Smith, Michael Sharwood
Pedagogical grammar is the presentation of grammatical information for teaching purposes. Two important distinctions are relevant here: reference books versus teaching grammars programmed into a course, and generalized versus specialized grammars, (depending on the extent to which they have been designed to meet specific teaching/learning situations). The more promising type of grammar is one that goes beyond the reference function and facilitates in a systematic and explicit way the learning of the target language. Textbook designers should abandon the "parasitic" approach which merely simplifies one or more theoretical linguistic description, as does the "orthodox" approach, which follows one linguistic theory only. Naive eclecticism is, however, no solution. The designer should devise and adapt descriptions according to psychological and sociolinguistic principles. As a starting point, the approach of David Ausubel seems highly appropriate. By adopting his theory on the use of various kinds of organizers, the designer may frame a pedagogical grammar that promotes meaningful learning, something which a patchwork grammar, naively eclectic and atheoretical, is unlikely to do. Organizers, which may be anything from visual non-linguistic marks on paper to highly abstract notional categories, are classifications based on principles that are didactic as well as linguistic. (Author/AMH)

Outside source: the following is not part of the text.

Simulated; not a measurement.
{"formula": "KNiF3", "space_group": "Pm-3m", "property": "relaxed structure and ground state", "method": {"name": "AM05", "program": "VASP 6.6.1", "in_general": "The crystal is relaxed with density functional theory in VASP, a plane-wave PAW code, using AM05, a GGA functional, with spin. DFT starts from a learned potential's guess (PET-MAD or PET-OMat) where that lies near the starting structure, and from the starting structure too where the guess goes far. A few collinear magnetic orders are tried wherever a moment survives, and the relaxation keeps the starting symmetry unless such an order lowers it. All this is at 0 K, for perfectly ordered crystals, without zero-point energy, spin–orbit coupling, a Hubbard U or long-range dispersion forces. VASP gives the energies, forces and stresses, and our own optimiser moves the atoms and the cell, with the stress corrected for the finite cutoff."}, "values": {"volume_Å3_per_atom": 12.81, "density_g_per_cm3": 4.01, "band_gap_eV": 1.06, "least_direct_gap_eV": 1.07, "magnetic_order": "antiferromagnetic", "net_spin_moment_μB_per_formula_unit": 0.0, "largest_atomic_spin_moment_μB": 1.47}, "structure": {"cell": {"a": 4.001}, "sites": [["K", "1a", 0, 0, 0], ["Ni", "1b", 0.5, 0.5, 0.5], ["F", "3c", 0, 0.5, 0.5]], "relaxed_in": "AM05", "starting_structure": "a measured one from the Crystallography Open Database", "before_relaxation": {"space_group": "Pm-3m", "cell": {"a": 4}, "sites": [["K", "1a", 0, 0, 0], ["Ni", "1b", 0.5, 0.5, 0.5], ["F", "3c", 0, 0.5, 0.5]]}}, "measured": ["Measured at an unlisted temperature: a = 4.000 Å (Wyckoff, The Structure of Crystals, second edition, 1931; COD 5910032). Cells that old were often given in kX units, and so may be 0.2% too short. The relaxed volume is 0.1% larger."], "notes_on_the_results": {"notes": ["Relaxed KNiF₃: space group Pm-3m, 5 atoms in the primitive cell, 12.81 Å³ per atom, 4.01 g/cm³", "Neighbours: K has 12 F at 2.83 Å [KF₁₂ cuboctahedron]. Ni has 6 F at 2.00 Å [NiF₆ octahedron]. F has 2 Ni at 2.00 Å (180° apart) and 4 K at 2.83 Å. The shortest K–Ni distance is 3.47 Å.", "Elemental F couldn't be calculated in AM05, so there is no formation energy.", "Magnetism: antiferromagnetic, with no net moment. Spins are opposed in all of the Ni–Ni pairs at 4.00 Å and in none at 5.66 Å. The spins form alternating (111) layers, 2.3 Å apart. The pairs that F bridges at over 140° are Ni–F–Ni at 4.00 Å (180°), all opposed. The moments within atomic spheres, whose radii are about 0.4 of each atom's shortest bond and so grow with it, are Ni ±1.47 μB.", "This is the lowest state found from five collinear starts. On the structure relaxed from parallel spins, rougher runs with fewer k-points give the states these energies in meV per Ni, by the share of Ni–Ni pairs that are opposed: this order (all at 4.03 Å), −261; 2/3 at 4.03 Å, −183; 1/3 at 4.03 Å, −95; parallel, 0. With each relaxed and with the full k-points, this state lies 264 meV per Ni below parallel spins. The list leaves out the state without moments, which lies at +204.", "Band gap (AM05): 1.06 eV, indirect. The least direct gap is 1.07 eV. That is in the zone of the magnetic cell, which is twice as large as the crystal's primitive cell and folds its bands."]}, "run_times": {"this_calculation": ["VASP, AM05 single point, 9 runs: from 14 s (5 atoms, 5×5×5 k-mesh, spin-polarised, light settings) to 56 s (10 atoms, 6×6×6 k-mesh, spin-polarised) on 16 vCPUs, summing to 3.8 min.", "The learned potential PET-OMat, finite-difference Hessian to precondition DFT's relaxation, 2 runs: 11 s (5 atoms) and 11 s (10 atoms) on 4 vCPUs (AMD EPYC).", "VASP, AM05 relaxation, 2 runs (spin-polarised): 47 s (5 atoms, 128 k-points, 3 steps) and 48 s (10 atoms, 4×4×4 k-mesh, 2 steps) on 16 vCPUs (Intel Xeon).", "VASP, AM05 single point with band energies (10 atoms, 6×6×6 k-mesh, bands at 43 k-points, spin-polarised): 1.7 min on 16 vCPUs (AMD EPYC).", "Together these used 1.9 vCPU-hours."]}}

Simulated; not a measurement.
{"formula": "ScSnMoO6", "space_group": "P4_2nm", "property": "electronic permittivity and Born charges", "method": {"name": "HSE06 perturbation theory, with the ions held, on the structure from r²SCAN+U (U = 2.7 eV on Mo), in its magnetic order", "program": "dft", "known_error": "In our tests of HSE06 on 15 magnetic insulators, beside four in which it gave no value or didn't finish, the electronic permittivity was typically 6% from the measured one, and no crystal's mean error was much over 10%, except in two compounds of Eu, whose values were 20 and 51% too high, but no tested crystal had a moment on a 4d or 5d metal."}, "notes": ["The indices and the reflectance, at normal incidence, hold well below the gap and above the vibrations, and the polarisability is by Clausius and Mossotti's relation. A single permittivity is a mean over directions, and the single index and the reflectance follow from the mean electronic permittivity. The principal indices are listed lowest first, and the birefringence is their spread.", "Tensors have x along a and y in the plane of a and b, and a Born tensor is that of the atom at its site's listed position, with a row for each direction of the field. An element's sites are numbered in the structure's order.", "The structure's stability wasn't tested in HSE06.", "The values leave out spin–orbit coupling.", "The remaining notes are on the crystal's structure and ground state.", "The gap in r²SCAN+U may be too narrow, but a U on Mo or W can also open a gap in a crystal that is really a metal.", "r²SCAN+U can choose the wrong magnetic order, or give one to a crystal that really has none.", "A U can give moments to a compound with one d electron that really has none, as it does the metal SrVO₃, and VO₂, whose ions really pair."], "values": {"electronic_permittivity": 4.92, "refractive_index": 2.22, "principal_refractive_indices": [2.176, 2.176, 2.299], "birefringence": 0.123, "reflectance_below_the_gap": 0.143, "electronic_polarisability_Å3_per_formula_unit": 14.3, "electronic_permittivity_tensor": [[4.73, 0, 0], [0, 4.73, 0], [0, 0, 5.29]], "born_charges_e": [{"site": "Sc", "mean": 4.32, "tensor": [[4.23, -0.45, 0], [-0.45, 4.23, 0], [0, 0, 4.5]]}, {"site": "Sn", "mean": 4.81, "tensor": [[4.74, -0.24, 0], [-0.24, 4.74, 0], [0, 0, 4.95]]}, {"site": "Mo", "mean": 6.81, "tensor": [[6.64, -1.53, 0], [-1.53, 6.64, 0], [0, 0, 7.16]]}, {"site": "O1", "mean": -2.54, "tensor": [[-2.32, -0.94, 0.69], [-0.94, -2.32, 0.69], [0.67, 0.67, -2.99]]}, {"site": "O2", "mean": -2.57, "tensor": [[-2.26, -0.87, -0.48], [-0.87, -2.26, -0.48], [-0.64, -0.64, -3.18]]}, {"site": "O3", "mean": -2.86, "tensor": [[-3.23, -1.92, 0.15], [-1.92, -3.23, 0.15], [0.08, 0.08, -2.14]]}]}, "structure": {"cell": {"a": 4.71, "c": 9.556}, "sites": [["Sc", "2a", 0, 0, 0], ["Sn", "2a", 0, 0, 0.3368], ["Mo", "2a", 0, 0, 0.6691], ["O", "4c", 0.1894, 0.1894, 0.5093], ["O", "4c", 0.1943, 0.1943, 0.8312], ["O", "4c", 0.2106, 0.2106, 0.1744]], "relaxed_in": "r²SCAN+U (U = 2.7 eV on Mo)", "starting_structure": "a calculated one from the Alexandria database"}, "ground_state": {"method": "r²SCAN+U", "program": "dft", "energy_above_hull_meV_per_atom": 28, "magnetic_order": "antiferromagnetic"}, "run_times": {"this_property": ["HSE06 single point (18 atoms, 18 k-points, spin-polarised): 2.0 min on 16 vCPUs (Intel Xeon).", "HSE06 DFPT permittivity and Born charges with their ground state (18 atoms, 18 k-points, spin-polarised): 13 min on 16 vCPUs (Intel Xeon).", "Together these used 3.9 vCPU-hours."]}}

Descriptors: Advance Organizers, Cognitive Processes, Comprehension, Course Organization, Curriculum Design, Educational Media, Grammar, Higher Education, Language Instruction, Learning Activities, Learning Processes, Retention (Psychology), Second Language Learning, Teaching Methods, Textbook Preparation, Textbooks
Publication Type: Journal Articles
Education Level: N/A
Authoring Institution: Utrecht State Univ., (Netherlands).